Looking through compat/mingw.c, it appears that (as with the rest of
the project), variable names tend to use underscores rather than
camel-case, so for consistency these might be better expressed as
"pe_use" (whatever that means), "name_len", and "domain_len".

I was curious about the `{ 0 }` initializer. It seems we have a mix of
both `{0}` and `{ 0 }` in the codebase, so what you have here is
likely fine.

> +       LookupAccountSidA(NULL, sid, NULL, &lenName, NULL,
> +                                       &lenDomain, &peUse); // returns only FALSE, because the string pointers are NULL

As with the rest of the project, compat/mingw.c still shuns "//"
comments.

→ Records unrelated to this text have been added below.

Calculated properties

compound & symmetry & functional & ħω_p [eV] & Fermi velocity v$_{F}$ (rms) [×10⁵ m/s] & bulk resistivity × electron mean free path [×10⁻¹⁶ Ω m²] & lowest plasma frequency ω$_{p}$ [eV] & maximum plasma energy ħω_p [eV] & ρλ along the most favorable axis [×10⁻¹⁶ Ω m²] \\
\hline
Ag$_{6}$AlSb & #123 & r2SCAN & 6.16 & 10.1 & 13.9 & 5.01 & 6.66 & 12.0 \\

Calculated properties

Within PW91, LuScAl2O6 (P21/c) (remark: doubtful: it includes the strain energy of another functional's geometry) is found to have an E_f of -3.22 eV atom⁻¹.
Sc2Ge2Se5 (P-3m1) was studied in DFT (LDA), where its hole effective mass (harmonic mean over directions) equals 0.652 mₑ, its polycrystalline shear modulus in the Voigt-Reuss-Hill approximation equals 25.61 GPa, its aggregate Young's modulus Y (VRH) equals 64.69 GPa, its c11 equals 109.7 GPa and its c12 equals 28.75 GPa.
Within WC, WCr3O12 (Pm) (remark: doubtful: it includes the strain energy of another functional's geometry) is found to have an E_f of -1.83 eV atom⁻¹.
In2GaAlSb4 (R3m) was studied in r2SCANh, where its computed minimum direct band gap equals 0.482 eV.
PbCa2F6 (P-3m1) was studied in DFT-PBEsol, where its E_f equals -3.40 eV atom⁻¹.
Within DFT (LDA), VNbSe4 (Cmmm) (+1% biaxial strain in the (001) plane) is found to have a net magnetic moment μ of 0.00 μ_B/atom.
Pb2BiTaO6 (I4/m) was studied in DFT (LDA) (remark: without LO-TO splitting), where its top zone-centre optical mode equals 783 cm-1.
Within MACE-MPA-0 (machine-learned potential), Bi4SeS (P-3m1) (remark: doubtful: it includes the strain energy of another functional's geometry) is found to have an E_f of -0.18 eV atom⁻¹.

Use /*...*/ comments instead.

> +       ALLOC_ARRAY((*str), (size_t)lenDomain + (size_t)lenName); // Alloc neded Space of the strings

Type: "neded" -> "needed"

(and "Space" -> "space")

> +       BOOL retVal = LookupAccountSidA(NULL, sid, (*str) + lenDomain, &lenName,
> +                                      *str,
> +                                       &lenDomain, &peUse);
> +       *(*str + lenDomain) = '/';
> +       if (retVal == FALSE)
> +       {
> +               free(*str);
> +               *str = NULL;

The FREE_AND_NULL() macro from git-compat-util.h is a good companion
to the ALLOC_ARRAY() macro used above, so freeing and nullifying could
be done in one line:

    FREE_AND_NULL(*str);

> +       }
> +       return retVal;
> +}

Perhaps a variable name such as `ok` would convey more to the reader
than the generic `retVal`?

^ permalink raw reply

* Re: [PATCH] mem-pool: fix big allocations
From: phillip.wood123 @ 2023-12-28 19:34 UTC (permalink / raw)
  To: René Scharfe, phillip.wood, Git List; +Cc: Jameson Miller
In-Reply-To: <34f5913f-b187-43c3-99b7-3d57065dba12@web.de>

On 28/12/2023 18:56, René Scharfe wrote:
> Am 28.12.23 um 17:48 schrieb phillip.wood123@gmail.com:
>> On 28/12/2023 16:05, René Scharfe wrote:
>>> Am 28.12.23 um 16:10 schrieb Phillip Wood:
>>>> The diff at the end of
>>>> this email shows a possible implementation of a check_ptr() macro for
>>>> the unit test library. I'm wary of adding it though because I'm not sure
>>>> printing the pointer values is actually very useful most of the
>>>> time. I'm also concerned that the rules around pointer arithmetic and
>>>> comparisons mean that many pointer tests such as
>>>>
>>>>       check_ptr(pool->mp_block->next_free, <=, pool->mp_block->end);
>>>>
>>>> will be undefined if they fail.
>>>
>>> True, the compiler could legally emit mush when it finds out that the
>>> pointers are for different objects.  And the error being fixed produces
>>> such unrelated pointer pairs -- oops.
>>>
>>> This check is not important here, we can just drop it.
>>>
>>> mem_pool_contains() has the same problem, by the way.
>>>
>>> Restricting ourselves to only equality comparisons for pointers prevents
>>> some interesting sanity checks, though.  Casting to intptr_t or
>>> uintptr_t would allow arbitrary comparisons without risk of undefined
>>> behavior, though.  Perhaps that would make a check_ptr() macro viable
>>> and useful.
>>
>> That certainly helps and the check_ptr() macro in my previous email
>> casts the pointers to uintptr_t before comparing them. Maybe I'm
>> worrying too much, but my concern is that in a failing comparison it
>> is likely one of the pointers is invalid (for example it is the
>> result of some undefined pointer arithmetic) and the program is
>> undefined from the point the invalid pointer is created.
> 
> There are no restrictions on integer comparisons.  So comparing after
> casting to uintptr_t should not invoke undefined behavior.  If undefined
> behavior was involved in calculating the pointers in the first place
> then the compiler might still legally go crazy, but not due to the
> comparison.  Right?

Exactly, my worry is that if the comparison fails it is likely that 
there will have been undefined behavior involved in calculating the 
pointer before we get to the comparison in which case so casting to 
uintptr_t in the comparison does not help.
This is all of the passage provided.